# [The problem]
Once you have read the data below, write it all out exactly.

# [Input data]
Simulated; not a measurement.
{"formula": "LiHg3", "space_group": "P6_3/mmc", "property": "Bader charges", "method": {"name": "r²SCAN, with Bader's analysis of the density", "program": "our DFT code", "known_error": "In our tests on over 100 crystals, our DFT code's and VASP's mean charges of an element differed by 0.01 e in the median, and by about 0.3 e at most, in perchlorates, where our DFT code's match a calculation with all the electrons."}, "notes": ["A Bader charge is not an oxidation state: in a salt it's usually smaller, and in an alloy it also counts how the atoms share the space.", "Our own script averages the atoms' charges, and gives any maximum of the density on a bond between two like atoms of a non-metal or metalloid to those atoms.", "Electrons between the atoms, as in an electride, count as an atom's unless the density has a maximum there.", "The values leave out spin–orbit coupling."], "caution": "The crystal's structure or ground state is in some doubt; see the notes after the results.", "values": {"mean_charges_e": {"Li": 0.89, "Hg": -0.3}, "mean_basin_volumes_Å3": {"Li": 4.1, "Hg": 27.3}}, "structure": {"cell": {"a": 6.415, "c": 4.824}, "sites": [["Li", "2c", "1/3", "2/3", 0.25], ["Hg", "6h", 0.8285, 0.657, 0.25]], "relaxed_in": "r²SCAN", "starting_structure": "a calculated one from the Materials Project"}, "ground_state": {"method": "r²SCAN", "program": "our DFT code", "energy_above_hull_meV_per_atom": 7, "magnetic_order": "none"}, "notes_on_the_results": {"notes": ["The remaining notes are on the crystal's structure and ground state.", "Learned potentials relaxed some other structures of this formula and put them higher, and DFT didn't calculate them, so one may still be lower."]}, "run_times": {"this_property": ["Our DFT code, r²SCAN single point with Bader charges (8 atoms, 704 k-points): 12 s on 4 vCPUs (AMD EPYC)."]}}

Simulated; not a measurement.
{"formula": "NaWF5", "space_group": "C2/c", "property": "band gap", "method": {"name": "HSE06, without phonons or spin–orbit coupling", "program": "dft", "known_error": "In our one test on a magnet of a 4d or 5d metal HSE06's gap was about 2 eV wider than the measured one, and in 44 magnetic insulators of 3d metals it missed by 0.7 eV on average."}, "notes": ["Excitations within a partly filled d shell can absorb light far below this gap.", "Spin–orbit coupling, which is left out, may change this gap.", "An atomic sphere holds only a third to three quarters of a 4d or 5d ion's spin.", "Coordinates of k are in the reciprocal axes of the conventional cell.", "The remaining notes are on the crystal's structure and ground state.", "The gap in r²SCAN+U may be too narrow, but a U on Mo or W can also open a gap in a crystal that is really a metal.", "The magnetic orders were compared without spin–orbit coupling, which is strong on W, and can change which is lowest.", "r²SCAN+U can choose the wrong magnetic order, or give one to a crystal that really has none."], "caution": "The crystal's structure or ground state is in some doubt; see the notes after the results.", "values": {"band_gap_eV": 2.59, "gap_type": "indirect, but nearly direct", "valence_top_at": "zone-boundary point k = (0.5, 0.5, −0.5)", "conduction_bottom_at": "zone-boundary point k = (0.5, 0.5, 0)", "least_direct_gap_eV": 2.62, "least_direct_gap_at": "zone-boundary point k = (0.5, 0.5, −0.5)", "band_gap_with_spin_orbit_eV": null, "sizes_of_the_largest_moments_within_atomic_spheres_μB": {"W": 0.89}}, "structure": {"cell": {"a": 9.174, "b": 6.667, "c": 7.809, "beta": 115.39}, "sites": [["Na", "4e", 0, 0.471, 0.25], ["W", "4a", 0, 0, 0], ["F", "4e", 0, 0.1034, 0.25], ["F", "8f", 0.0173, 0.2864, 0.9661], ["F", "8f", 0.2321, 0.0241, 0.6231]], "relaxed_in": "r²SCAN+U (U = 3 eV on W)", "starting_structure": "a calculated one from the Alexandria database"}, "ground_state": {"method": "r²SCAN+U", "program": "dft", "energy_above_hull_meV_per_atom": 2, "band_gap_eV": 2.74, "band_gap_with_spin_orbit_eV": 2.67, "magnetic_order": "antiferromagnetic"}, "notes_on_the_results": {"notes": ["HSE06 with spin–orbit coupling isn't set up here for magnets. The change that the coupling makes in r²SCAN+U would leave a gap of 2.52 eV, but what it does to this partly filled shell there needn't hold in HSE06.", "The remaining notes are on the crystal's structure and ground state.", "The lowest calculated mixture of competing phases rests on the fitted energy of W, with which that metal's compounds are usually off by 0.1 eV for each of its atoms, and seldom by over 0.3. Alloys and other metal-rich compounds of W are left out in r²SCAN+U, and one of them might lower the mixture.", "In rougher runs, whose k-points may differ, another magnetic order lies only 3.0 meV per W above the one that is given, and has a gap in r²SCAN+U that is about 0.4 eV narrower."]}, "run_times": {"this_property": ["HSE06 single point with band energies, 2 runs (14 atoms, 36 k-points, spin-polarised): 46 s (bands at 5 k-points) and 57 s (bands at 7 k-points) on 16 vCPUs (Intel Xeon).", "PBEsol+U single point, 2 runs (14 atoms, 12 k-points, spin-polarised): 6 to 7 s each on 4 vCPUs (Intel Xeon).", "PBEsol+U search for the lowest filling of the orbitals (14 atoms, 12 k-points, spin-polarised, light settings): 21 s on 4 vCPUs (Intel Xeon).", "Together these used 30 vCPU-minutes."]}}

# [Response box]
Simulated; not a measurement.
{"formula": "LiHg3", "space_group": "P6_3/mmc", "property": "Bader charges", "method": {"name": "r²SCAN, with Bader's analysis of the density", "program": "our DFT code", "known_error": "In our tests on over 100 crystals, our DFT code's and VASP's mean charges of an element differed by 0.01 e in the median, and by about 0.3 e at most, in perchlorates, where our DFT code's match a calculation with all the electrons."}, "notes": ["A Bader charge is not an oxidation state: in a salt it's usually smaller, and in an alloy it also counts how the atoms share the space.", "Our own script averages the atoms' charges, and gives any maximum of the density on a bond between two like atoms of a non-metal or metalloid to those atoms.", "Electrons between the atoms, as in an electride, count as an atom's unless the density has a maximum there.", "The values leave out spin–orbit coupling."], "caution": "The crystal's structure or ground state is in some doubt; see the notes after the results.", "values": {"mean_charges_e": {"Li": 0.89, "Hg": -0.3}, "mean_basin_volumes_Å3": {"Li": 4.1, "Hg": 27.3}}, "structure": {"cell": {"a": 6.415, "c": 4.824}, "sites": [["Li", "2c", "1/3", "2/3", 0.25], ["Hg", "6h", 0.8285, 0.657, 0.25]], "relaxed_in": "r²SCAN", "starting_structure": "a calculated one from the Materials Project"}, "ground_state": {"method": "r²SCAN", "program": "our DFT code", "energy_above_hull_meV_per_atom": 7, "magnetic_order": "none"}, "notes_on_the_results": {"notes": ["The remaining notes are on the crystal's structure and ground state.", "Learned potentials relaxed some other structures of this formula and put them higher, and DFT didn't calculate them, so one may still be lower."]}, "run_times": {"this_property": ["Our DFT code, r²SCAN single point with Bader charges (8 atoms, 704 k-points): 12 s on 4 vCPUs (AMD EPYC)."]}}

Simulated; not a measurement.
{"formula": "NaWF5", "space_group": "C2/c", "property": "band gap", "method": {"name": "HSE06, without phonons or spin–orbit coupling", "program": "dft", "known_error": "In our one test on a magnet of a 4d or 5d metal HSE06's gap was about 2 eV wider than the measured one, and in 44 magnetic insulators of 3d metals it missed by 0.7 eV on average."}, "notes": ["Excitations within a partly filled d shell can absorb light far below this gap.", "Spin–orbit coupling, which is left out, may change this gap.", "An atomic sphere holds only a third to three quarters of a 4d or 5d ion's spin.", "Coordinates of k are in the reciprocal axes of the conventional cell.", "The remaining notes are on the crystal's structure and ground state.", "The gap in r²SCAN+U may be too narrow, but a U on Mo or W can also open a gap in a crystal that is really a metal.", "The magnetic orders were compared without spin–orbit coupling, which is strong on W, and can change which is lowest.", "r²SCAN+U can choose the wrong magnetic order, or give one to a crystal that really has none."], "caution": "The crystal's structure or ground state is in some doubt; see the notes after the results.", "values": {"band_gap_eV": 2.59, "gap_type": "indirect, but nearly direct", "valence_top_at": "zone-boundary point k = (0.5, 0.5, −0.5)", "conduction_bottom_at": "zone-boundary point k = (0.5, 0.5, 0)", "least_direct_gap_eV": 2.62, "least_direct_gap_at": "zone-boundary point k = (0.5, 0.5, −0.5)", "band_gap_with_spin_orbit_eV": null, "sizes_of_the_largest_moments_within_atomic_spheres_μB": {"W": 0.89}}, "structure": {"cell": {"a": 9.174, "b": 6.667, "c": 7.809, "beta": 115.39}, "sites": [["Na", "4e", 0, 0.471, 0.25], ["W", "4a", 0, 0, 0], ["F", "4e", 0, 0.1034, 0.25], ["F", "8f", 0.0173, 0.2864, 0.9661], ["F", "8f", 0.2321, 0.0241, 0.6231]], "relaxed_in": "r²SCAN+U (U = 3 eV on W)", "starting_structure": "a calculated one from the Alexandria database"}, "ground_state": {"method": "r²SCAN+U", "program": "dft", "energy_above_hull_meV_per_atom": 2, "band_gap_eV": 2.74, "band_gap_with_spin_orbit_eV": 2.67, "magnetic_order": "antiferromagnetic"}, "notes_on_the_results": {"notes": ["HSE06 with spin–orbit coupling isn't set up here for magnets. The change that the coupling makes in r²SCAN+U would leave a gap of 2.52 eV, but what it does to this partly filled shell there needn't hold in HSE06.", "The remaining notes are on the crystal's structure and ground state.", "The lowest calculated mixture of competing phases rests on the fitted energy of W, with which that metal's compounds are usually off by 0.1 eV for each of its atoms, and seldom by over 0.3. Alloys and other metal-rich compounds of W are left out in r²SCAN+U, and one of them might lower the mixture.", "In rougher runs, whose k-points may differ, another magnetic order lies only 3.0 meV per W above the one that is given, and has a gap in r²SCAN+U that is about 0.4 eV narrower."]}, "run_times": {"this_property": ["HSE06 single point with band energies, 2 runs (14 atoms, 36 k-points, spin-polarised): 46 s (bands at 5 k-points) and 57 s (bands at 7 k-points) on 16 vCPUs (Intel Xeon).", "PBEsol+U single point, 2 runs (14 atoms, 12 k-points, spin-polarised): 6 to 7 s each on 4 vCPUs (Intel Xeon).", "PBEsol+U search for the lowest filling of the orbitals (14 atoms, 12 k-points, spin-polarised, light settings): 21 s on 4 vCPUs (Intel Xeon).", "Together these used 30 vCPU-minutes."]}}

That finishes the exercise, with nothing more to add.